**What the task asks**. Every line of the material must be written out again unchanged.

Information provided section start

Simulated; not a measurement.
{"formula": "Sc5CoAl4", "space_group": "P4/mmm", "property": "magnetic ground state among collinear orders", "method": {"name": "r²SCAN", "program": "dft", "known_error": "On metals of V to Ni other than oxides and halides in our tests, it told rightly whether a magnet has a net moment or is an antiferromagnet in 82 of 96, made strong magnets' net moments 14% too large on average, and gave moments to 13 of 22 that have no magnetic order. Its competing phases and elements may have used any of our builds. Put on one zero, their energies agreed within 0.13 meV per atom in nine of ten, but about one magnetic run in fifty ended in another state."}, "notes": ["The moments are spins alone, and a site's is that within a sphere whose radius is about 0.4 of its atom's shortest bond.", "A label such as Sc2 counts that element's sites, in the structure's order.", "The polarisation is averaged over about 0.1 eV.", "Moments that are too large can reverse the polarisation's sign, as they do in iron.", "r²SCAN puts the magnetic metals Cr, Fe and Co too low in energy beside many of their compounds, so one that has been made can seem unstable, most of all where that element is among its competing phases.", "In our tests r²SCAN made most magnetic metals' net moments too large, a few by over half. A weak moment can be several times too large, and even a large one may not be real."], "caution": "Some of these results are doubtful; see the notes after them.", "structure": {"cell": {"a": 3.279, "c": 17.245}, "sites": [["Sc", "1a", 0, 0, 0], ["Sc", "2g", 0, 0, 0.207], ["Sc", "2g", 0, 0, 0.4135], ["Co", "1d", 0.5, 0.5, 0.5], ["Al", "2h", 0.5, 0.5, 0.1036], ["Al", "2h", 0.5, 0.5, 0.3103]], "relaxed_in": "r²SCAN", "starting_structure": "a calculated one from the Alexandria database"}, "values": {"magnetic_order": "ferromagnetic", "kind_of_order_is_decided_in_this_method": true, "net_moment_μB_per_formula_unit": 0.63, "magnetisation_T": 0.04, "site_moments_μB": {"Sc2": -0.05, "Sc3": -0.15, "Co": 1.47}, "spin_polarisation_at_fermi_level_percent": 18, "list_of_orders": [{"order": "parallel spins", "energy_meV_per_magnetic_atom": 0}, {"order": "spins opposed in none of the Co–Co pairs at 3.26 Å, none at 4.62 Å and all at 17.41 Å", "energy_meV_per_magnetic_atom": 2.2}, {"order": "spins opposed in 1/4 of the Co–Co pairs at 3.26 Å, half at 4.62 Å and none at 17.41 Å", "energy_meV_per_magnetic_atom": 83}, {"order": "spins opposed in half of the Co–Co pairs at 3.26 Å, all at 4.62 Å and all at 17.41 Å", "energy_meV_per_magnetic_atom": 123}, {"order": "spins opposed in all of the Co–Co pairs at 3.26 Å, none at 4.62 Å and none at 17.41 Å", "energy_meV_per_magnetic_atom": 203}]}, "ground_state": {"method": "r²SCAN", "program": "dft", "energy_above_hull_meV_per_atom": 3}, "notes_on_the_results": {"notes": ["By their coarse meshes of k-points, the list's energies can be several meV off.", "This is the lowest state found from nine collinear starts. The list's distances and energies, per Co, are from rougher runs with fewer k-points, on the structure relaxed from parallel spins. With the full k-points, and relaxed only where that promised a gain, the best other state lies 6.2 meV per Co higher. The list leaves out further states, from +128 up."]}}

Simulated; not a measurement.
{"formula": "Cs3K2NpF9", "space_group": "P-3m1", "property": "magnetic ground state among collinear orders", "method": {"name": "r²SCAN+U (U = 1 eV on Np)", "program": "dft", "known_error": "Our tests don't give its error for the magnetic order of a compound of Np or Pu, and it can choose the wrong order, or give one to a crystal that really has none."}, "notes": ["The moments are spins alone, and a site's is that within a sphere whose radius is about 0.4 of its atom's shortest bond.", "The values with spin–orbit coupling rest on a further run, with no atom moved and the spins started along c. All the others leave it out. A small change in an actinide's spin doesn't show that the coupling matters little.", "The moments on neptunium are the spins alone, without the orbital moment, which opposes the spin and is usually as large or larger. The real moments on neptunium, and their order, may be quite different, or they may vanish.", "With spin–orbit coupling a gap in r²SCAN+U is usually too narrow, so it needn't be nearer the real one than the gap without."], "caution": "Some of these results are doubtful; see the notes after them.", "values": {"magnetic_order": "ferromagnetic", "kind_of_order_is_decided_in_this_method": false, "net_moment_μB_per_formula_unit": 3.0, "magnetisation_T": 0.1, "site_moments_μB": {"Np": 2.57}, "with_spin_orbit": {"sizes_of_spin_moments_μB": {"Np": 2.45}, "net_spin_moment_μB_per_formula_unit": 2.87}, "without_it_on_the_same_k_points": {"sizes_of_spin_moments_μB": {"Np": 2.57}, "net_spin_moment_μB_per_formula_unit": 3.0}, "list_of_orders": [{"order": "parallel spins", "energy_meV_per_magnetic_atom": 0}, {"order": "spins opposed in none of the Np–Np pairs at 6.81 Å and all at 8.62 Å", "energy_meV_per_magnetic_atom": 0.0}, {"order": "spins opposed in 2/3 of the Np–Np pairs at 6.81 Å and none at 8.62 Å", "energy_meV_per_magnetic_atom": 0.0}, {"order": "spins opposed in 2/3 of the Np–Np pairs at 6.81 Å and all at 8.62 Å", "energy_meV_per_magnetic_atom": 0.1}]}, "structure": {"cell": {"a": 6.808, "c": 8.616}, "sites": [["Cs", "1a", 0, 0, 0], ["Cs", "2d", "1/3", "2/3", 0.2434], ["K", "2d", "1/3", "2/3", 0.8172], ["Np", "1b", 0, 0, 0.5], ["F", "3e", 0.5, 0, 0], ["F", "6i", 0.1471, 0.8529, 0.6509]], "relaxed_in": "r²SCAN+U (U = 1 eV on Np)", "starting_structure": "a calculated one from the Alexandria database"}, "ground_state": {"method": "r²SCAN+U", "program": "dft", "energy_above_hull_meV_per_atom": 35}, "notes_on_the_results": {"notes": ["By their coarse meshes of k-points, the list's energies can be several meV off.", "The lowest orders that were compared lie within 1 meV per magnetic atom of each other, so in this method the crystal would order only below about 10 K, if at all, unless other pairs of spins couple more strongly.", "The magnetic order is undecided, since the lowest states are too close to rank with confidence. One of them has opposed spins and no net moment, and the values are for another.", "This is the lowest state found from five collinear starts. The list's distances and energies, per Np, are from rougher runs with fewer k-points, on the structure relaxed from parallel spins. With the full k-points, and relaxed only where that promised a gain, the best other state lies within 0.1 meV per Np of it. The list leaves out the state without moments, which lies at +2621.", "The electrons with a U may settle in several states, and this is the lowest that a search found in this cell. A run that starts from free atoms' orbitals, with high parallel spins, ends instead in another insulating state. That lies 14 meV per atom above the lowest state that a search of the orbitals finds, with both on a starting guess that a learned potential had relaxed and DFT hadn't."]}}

Information provided section end

**Response box**.
Simulated; not a measurement.
{"formula": "Sc5CoAl4", "space_group": "P4/mmm", "property": "magnetic ground state among collinear orders", "method": {"name": "r²SCAN", "program": "dft", "known_error": "On metals of V to Ni other than oxides and halides in our tests, it told rightly whether a magnet has a net moment or is an antiferromagnet in 82 of 96, made strong magnets' net moments 14% too large on average, and gave moments to 13 of 22 that have no magnetic order. Its competing phases and elements may have used any of our builds. Put on one zero, their energies agreed within 0.13 meV per atom in nine of ten, but about one magnetic run in fifty ended in another state."}, "notes": ["The moments are spins alone, and a site's is that within a sphere whose radius is about 0.4 of its atom's shortest bond.", "A label such as Sc2 counts that element's sites, in the structure's order.", "The polarisation is averaged over about 0.1 eV.", "Moments that are too large can reverse the polarisation's sign, as they do in iron.", "r²SCAN puts the magnetic metals Cr, Fe and Co too low in energy beside many of their compounds, so one that has been made can seem unstable, most of all where that element is among its competing phases.", "In our tests r²SCAN made most magnetic metals' net moments too large, a few by over half. A weak moment can be several times too large, and even a large one may not be real."], "caution": "Some of these results are doubtful; see the notes after them.", "structure": {"cell": {"a": 3.279, "c": 17.245}, "sites": [["Sc", "1a", 0, 0, 0], ["Sc", "2g", 0, 0, 0.207], ["Sc", "2g", 0, 0, 0.4135], ["Co", "1d", 0.5, 0.5, 0.5], ["Al", "2h", 0.5, 0.5, 0.1036], ["Al", "2h", 0.5, 0.5, 0.3103]], "relaxed_in": "r²SCAN", "starting_structure": "a calculated one from the Alexandria database"}, "values": {"magnetic_order": "ferromagnetic", "kind_of_order_is_decided_in_this_method": true, "net_moment_μB_per_formula_unit": 0.63, "magnetisation_T": 0.04, "site_moments_μB": {"Sc2": -0.05, "Sc3": -0.15, "Co": 1.47}, "spin_polarisation_at_fermi_level_percent": 18, "list_of_orders": [{"order": "parallel spins", "energy_meV_per_magnetic_atom": 0}, {"order": "spins opposed in none of the Co–Co pairs at 3.26 Å, none at 4.62 Å and all at 17.41 Å", "energy_meV_per_magnetic_atom": 2.2}, {"order": "spins opposed in 1/4 of the Co–Co pairs at 3.26 Å, half at 4.62 Å and none at 17.41 Å", "energy_meV_per_magnetic_atom": 83}, {"order": "spins opposed in half of the Co–Co pairs at 3.26 Å, all at 4.62 Å and all at 17.41 Å", "energy_meV_per_magnetic_atom": 123}, {"order": "spins opposed in all of the Co–Co pairs at 3.26 Å, none at 4.62 Å and none at 17.41 Å", "energy_meV_per_magnetic_atom": 203}]}, "ground_state": {"method": "r²SCAN", "program": "dft", "energy_above_hull_meV_per_atom": 3}, "notes_on_the_results": {"notes": ["By their coarse meshes of k-points, the list's energies can be several meV off.", "This is the lowest state found from nine collinear starts. The list's distances and energies, per Co, are from rougher runs with fewer k-points, on the structure relaxed from parallel spins. With the full k-points, and relaxed only where that promised a gain, the best other state lies 6.2 meV per Co higher. The list leaves out further states, from +128 up."]}}

Simulated; not a measurement.
{"formula": "Cs3K2NpF9", "space_group": "P-3m1", "property": "magnetic ground state among collinear orders", "method": {"name": "r²SCAN+U (U = 1 eV on Np)", "program": "dft", "known_error": "Our tests don't give its error for the magnetic order of a compound of Np or Pu, and it can choose the wrong order, or give one to a crystal that really has none."}, "notes": ["The moments are spins alone, and a site's is that within a sphere whose radius is about 0.4 of its atom's shortest bond.", "The values with spin–orbit coupling rest on a further run, with no atom moved and the spins started along c. All the others leave it out. A small change in an actinide's spin doesn't show that the coupling matters little.", "The moments on neptunium are the spins alone, without the orbital moment, which opposes the spin and is usually as large or larger. The real moments on neptunium, and their order, may be quite different, or they may vanish.", "With spin–orbit coupling a gap in r²SCAN+U is usually too narrow, so it needn't be nearer the real one than the gap without."], "caution": "Some of these results are doubtful; see the notes after them.", "values": {"magnetic_order": "ferromagnetic", "kind_of_order_is_decided_in_this_method": false, "net_moment_μB_per_formula_unit": 3.0, "magnetisation_T": 0.1, "site_moments_μB": {"Np": 2.57}, "with_spin_orbit": {"sizes_of_spin_moments_μB": {"Np": 2.45}, "net_spin_moment_μB_per_formula_unit": 2.87}, "without_it_on_the_same_k_points": {"sizes_of_spin_moments_μB": {"Np": 2.57}, "net_spin_moment_μB_per_formula_unit": 3.0}, "list_of_orders": [{"order": "parallel spins", "energy_meV_per_magnetic_atom": 0}, {"order": "spins opposed in none of the Np–Np pairs at 6.81 Å and all at 8.62 Å", "energy_meV_per_magnetic_atom": 0.0}, {"order": "spins opposed in 2/3 of the Np–Np pairs at 6.81 Å and none at 8.62 Å", "energy_meV_per_magnetic_atom": 0.0}, {"order": "spins opposed in 2/3 of the Np–Np pairs at 6.81 Å and all at 8.62 Å", "energy_meV_per_magnetic_atom": 0.1}]}, "structure": {"cell": {"a": 6.808, "c": 8.616}, "sites": [["Cs", "1a", 0, 0, 0], ["Cs", "2d", "1/3", "2/3", 0.2434], ["K", "2d", "1/3", "2/3", 0.8172], ["Np", "1b", 0, 0, 0.5], ["F", "3e", 0.5, 0, 0], ["F", "6i", 0.1471, 0.8529, 0.6509]], "relaxed_in": "r²SCAN+U (U = 1 eV on Np)", "starting_structure": "a calculated one from the Alexandria database"}, "ground_state": {"method": "r²SCAN+U", "program": "dft", "energy_above_hull_meV_per_atom": 35}, "notes_on_the_results": {"notes": ["By their coarse meshes of k-points, the list's energies can be several meV off.", "The lowest orders that were compared lie within 1 meV per magnetic atom of each other, so in this method the crystal would order only below about 10 K, if at all, unless other pairs of spins couple more strongly.", "The magnetic order is undecided, since the lowest states are too close to rank with confidence. One of them has opposed spins and no net moment, and the values are for another.", "This is the lowest state found from five collinear starts. The list's distances and energies, per Np, are from rougher runs with fewer k-points, on the structure relaxed from parallel spins. With the full k-points, and relaxed only where that promised a gain, the best other state lies within 0.1 meV per Np of it. The list leaves out the state without moments, which lies at +2621.", "The electrons with a U may settle in several states, and this is the lowest that a search found in this cell. A run that starts from free atoms' orbitals, with high parallel spins, ends instead in another insulating state. That lies 14 meV per atom above the lowest state that a search of the orbitals finds, with both on a starting guess that a learned potential had relaxed and DFT hadn't."]}}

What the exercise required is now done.